Just like your morning coffee, paper comes in lots of different sizes. Unlike coffee though, we have a simple standard so at least with paper you know what you are going to get.In the UK we have adopted the use of the paper size Standard ISO 216.
ISO 216 is used in most countries of the World excepting America and Canada who have their own local standards. (These American local standard page sizes can cause you problems in the UK, as we will see.)
How do the ISO standard work?
Well the largest size in the standard known as A0 is (to the nearest mm) one square metre in area. Each size down is the size of half of the larger size when cut on the longest edge.
|841mm x 1189mm||594mm x 841mm||420mm x 594mm||297mm x 420mm||210mm x 297mm||148mm x 210mm||105mm x 148mm||74mm x 105mm|
What about Pages and Leaves?
To avoid confusion printers refer to pages (sides) and leaves (sheets) of paper. Most printers prefer to refer to documents as number of printed pages and the document is to be printed single or double side.
A page is one side of a leaf, or a single side of paper, a 20 page document printed single sided will be 20 leaves of paper and the same document printed double sided will be 10 leaves.
The number of pages and the finished size of the document combined help to communicate simply the requirements of a print job, (flat size may also used to double check requirements on unusual jobs).
For example a simple four-printed page A5 document will consist of one leaf (sheet) of A4 printed onto both sides and folded in half to create four A5 pages.
Why is this good to know?
- When specifying your print job it will make sure you get what your wanted rather than what you may have asked for! We have heard of clients order A5 but wanting A4 and being very surprised when the job is printed and delivered.
- It is easy for a printer to work out your job and deliver what you require if you specify the finished size, number of printed pages and the type of fold.
- When setting up your work for print you can set your paper size correctly, this will ensure what you see on a screen preview is what you will see when printed. The layout, look and balance of the document will be as formatted if you have the page size correct before you start.
- It also helps when calculating mailing weights. We specify Paper in grams per square metre (gsm), and then we know that 100gsm paper for example at A4 is 6.25 grams per sheet.

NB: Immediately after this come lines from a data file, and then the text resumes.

Values estimated by a neural network for real and hypothetical materials (not first-principles results)

At the ML-r2SCAN+rVV10 with HSE06 band edges level, ML GaTe in contact with PtTe2 (remark: this method failed a lab check) shows an electron barrier of 0.79 eV.
According to ML-r2SCAN+rVV10, CsSrCoS3 (Cmcm) has a hole mass of 2.31 m_e.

Estimates, from a fitted model

Columns: ML-estimated coefficient of thermal expansion [10⁻⁶/K]; ML-estimated ΔH_f [eV/atom]; ML-estimated volume per atom [Å³ per atom]; ML-estimated modulus of compression [GPa]; ML-estimated Young's modulus [GPa]
KLaO₆Zr₂ 8.2 -3.58 14.18 140 202
CoH₆Zn₂ 21.8 0.00 7.24 67 87
Ti6H2S13 17.4 -1.26 18.70 44 61
ScN₀.₉₅O₀.₀₅ 8.8 -2.19 11.18 220 396
I₆K₃Tb (Fm3̄m, no. 225) 34.8 -1.67 44.9 11 14.4
Fe2N0.658C0.2541B0.0079 17.7 -0.04 9.79 180 199
Li₀.₉₇Na₀.₀₃F 34.8 -3.20 8.42 66 111
CeCrTeO6 (P-31c) 6.4 -2.38 12.98 130 163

Hf4CN (space group I41md), neutral N vacancy, N-rich by ML-r²SCAN => E<sub>f</sub> 4.15 eV
T2-W<sub>5</sub>SiB<sub>2</sub>, neutral missing B atom, B-rich by ML-r²SCAN => E<sub>f</sub> 1.15 eV
tetragonal Mg<sub>2</sub>Ir<sub>5</sub>GeP<sub>2</sub> (space group No. 127), neutral missing Ir atom, Ir-rich by ML-r²SCAN => E<sub>f</sub> 0.39 eV
tetragonal CsLiMnS<sub>2</sub> (space group No. 119), neutral missing S atom, S-rich by ML-r²SCAN => E<sub>f</sub> 4.45 eV
tetragonal Ba<sub>3</sub>MgTe<sub>4</sub> (space group No. 121), neutral missing Te atom, Te-rich by ML-r2SCAN+rVV10 => E<sub>f</sub> 3.91 eV
Cu3SnO4 (space group C2/m), neutral O vacancy, O-rich by ML-r²SCAN => E<sub>f</sub> 3.23 eV
tetragonal Np<sub>2</sub>GaGe<sub>2</sub> (space group No. 127), neutral missing Ge atom, Ge-rich by ML-r²SCAN => E<sub>f</sub> 1.65 eV
monoclinic Sr<sub>2</sub>Hf<sub>3</sub>S<sub>8</sub> (space group No. 12), neutral missing S atom, S-rich by ML-r2SCANh => E<sub>f</sub> 4.47 eV
Cu2CdGeSeS3 (space group #8), neutral Ge-site vacancy, Ge-rich by ML-r²SCAN => E<sub>f</sub> 3.30 eV
monoclinic Na<sub>7</sub>BiMg<sub>2</sub>HgTeO<sub>12</sub> (space group No. 3), neutral missing O atom, O-rich by ML-r²SCAN => E<sub>f</sub> 1.79 eV
orthorhombic SrLaPd<sub>2</sub> (space group No. 59), neutral missing Sr atom, Sr-rich by ML-r²SCAN => E<sub>f</sub> 2.31 eV
monoclinic AgZn<sub>3</sub>AlTeS<sub>4</sub> (space group No. 8), neutral missing S atom, S-rich by ML-r²SCAN => E<sub>f</sub> 2.77 eV
La7YGe2Ir4 (space group I-42m), neutral Ir vacancy, Ir-rich by ML-r²SCAN => E<sub>f</sub> 1.67 eV
monoclinic Ge<sub>2</sub>PdPtSe<sub>8</sub> (space group No. 6), neutral missing Ge atom, Ge-rich by ML-r2SCAN+rVV10 => E<sub>f</sub> 2.12 eV
hexagonal Zr<sub>3</sub>Fe<sub>4</sub>Ge<sub>2</sub> (space group No. 189), neutral missing Ge atom, Ge-rich by ML-r²SCAN => E<sub>f</sub> 3.16 eV
orthorhombic Bi<sub>2</sub>MoO<sub>6</sub> (space group No. 29), neutral missing Mo atom, Mo-rich by ML-r²SCAN => E<sub>f</sub> 11.51 eV
LaIrGe3 (space group I4mm), neutral La vacancy, La-rich by ML-r²SCAN => E<sub>f</sub> 4.41 eV
rhombohedral Ca<sub>2</sub>Zr<sub>4</sub>Ta<sub>4</sub>C<sub>9</sub> (space group No. 166), neutral missing Ta atom, Ta-rich by ML-r²SCAN => E<sub>f</sub> 5.48 eV
zircon (ZrSiO<sub>4</sub>), neutral missing O atom, O-rich by ML-HSE06 => E<sub>f</sub> 5.94 eV
Tb2FeGa6 (space group Fm-3m), neutral Fe vacancy, Fe-rich by ML-r²SCAN => E<sub>f</sub> 0.46 eV
Ba2Be18Cu3Pt (space group P6/mmm), neutral Be vacancy, Be-rich by ML-r²SCAN => E<sub>f</sub> 0.88 eV
cubic BiGe (space group No. 221), neutral missing Bi atom, Bi-rich by ML-r²SCAN => E<sub>f</sub> 0.13 eV
triclinic BaAg<sub>2</sub>MnV<sub>2</sub>O<sub>8</sub> (space group No. 2), neutral missing Ag atom, Ag-rich by ML-r²SCAN => E<sub>f</sub> 0.60 eV
cubic Ag<sub>3</sub>AuSeS (space group No. 199), neutral missing Au atom, Au-rich by ML-r²SCAN => E<sub>f</sub> 0.81 eV
tetragonal MgIr<sub>2</sub>Ge<sub>2</sub> (space group No. 129), neutral missing Ir atom, Ir-rich by ML-r²SCAN => E<sub>f</sub> 0.95 eV
hexagonal KNbSe<sub>2</sub> (space group No. 194), neutral missing Se atom, Se-rich by ML-r2SCAN+D4 => E<sub>f</sub> 4.09 eV
LiYbNb2O6F (space group P2), neutral O vacancy, O-rich by ML-r²SCAN => E<sub>f</sub> 5.76 eV
tetragonal NaRaN (space group No. 131), neutral missing N atom, N-rich by ML-r²SCAN => E<sub>f</sub> 0.71 eV
tetragonal LiSrN (space group No. 131), neutral missing N atom, N-rich by ML-r²SCAN => E<sub>f</sub> 2.02 eV
rhombohedral CsYSc<sub>4</sub>Zr<sub>2</sub>N<sub>8</sub> (space group No. 148), neutral missing N atom, N-rich by ML-r²SCAN => E<sub>f</sub> 3.07 eV
cubic Nb<sub>2</sub>ScWO<sub>6</sub> (space group No. 225), neutral missing O atom, O-rich by ML-r²SCAN => E<sub>f</sub> 5.42 eV
Tl2Cu2GeSe4 (space group Ibam), neutral Cu vacancy, Cu-rich by ML-r²SCAN => E<sub>f</sub> 0.13 eV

There are 16 A4 sheets to one A0 or Square Metre. So if our mailing weight is 100gsm and the envelope is 20g, allowing a margin for the print and safety we can get 12 sheets into the envelope and remain within the lower price zone. (Although we do have to check the size and thickness of the letter as well.)
- It helps to get the most efficient use of the paper when printing large runs. No printer will print A5 leaflets onto A5 paper; they will print multiple copies of the A5 onto larger sheets and then cut them down. This process of imposition saves plate-making, time and associated charges on the press, keeping your costs down. The ISO A sizes divide neatly into the standard paper sizes used by printers, thus minimising waste.
Common things that go wrong
- Not setting the document size correctly before starting work is the most common error we see.
Remember that America uses different page sizes? Well most of the software we use in the UK is marketed by US companies and they set the defaults to US Letter pages sizes. Check and set your page size to the correct ISO A size before starting work. American printers use different size paper to the UK.
- Putting multiple copies onto a page, makes it difficult for the printer to keep your costs down, as they have further pre-printing work to separate your job into a single impression, especially if they are printing many different jobs on the same sheet.
- Creating the PDF at the wrong size. PDF software often has independent settings to the document software for output page size and it is worth checking these two.